On Universities

Gülden Özcan and Ersin Vedat Elgür

Gülden Özcan & Ersin Vedat Elgür (GÖ&EVE): Before getting into the details of your work, we would like to discuss with you the university as an institution and the current positions of academics in relation to politics. At the very beginning of your book Imagining the State you mention how the number of polemic style books and articles has been decreased and indeed almost become invisible as a result of academic research and evaluation practices that had been taking away the self-​confidence of academics under capitalism. With your work in general in a sense you re-​claim this right of producing polemical texts in the world of academia which has been dominated by the culture of capitalism. You not only claim but also practice this right by writing polemical books such as Imagining the State, The Fabrication of Social Order, Critique of Security and most recently, perhaps the most controversial of all, your edited book called Anti-​Security.

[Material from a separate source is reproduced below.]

{"compound": "monoclinic Se4TaZr", "space_group": "C2/m", "method": "r2SCAN+rVV10", "elastic constant (C11) [GPa]": 43.8, "elastic constant (C12) [GPa]": 17.9, "elastic constant (C13) [GPa]": 25.2, "elastic constant (C22) [GPa]": 137, "elastic constant (C23) [GPa]": 19.6, "elastic constant (C33) [GPa]": 106}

In these works while dealing with the conventional assets of the discipline of political science such as the state, law, fascism and civil society on the one hand, you also introduce new terms, or rather the terms that only certain disciplines take issue with, to the area of political science such as police power, security, monstrous, the dead and pacification on the other hand. Can you tell us the kind of experience you have had while being in academia and producing such work? Also, our journal Kampfplatz, too, aims to offer a space for polemics (as, we hope, its name tells it all) and thus aims to have a kind of publication policy that stays away from academic rituals. Do you think there are ways to stay out of the academia in the act of producing knowledge, or is it possible to institutionalize knowledge-​production besides the academia? What would be the place for such activity: independent journals, independent academy-​like institutes, or perhaps community libraries?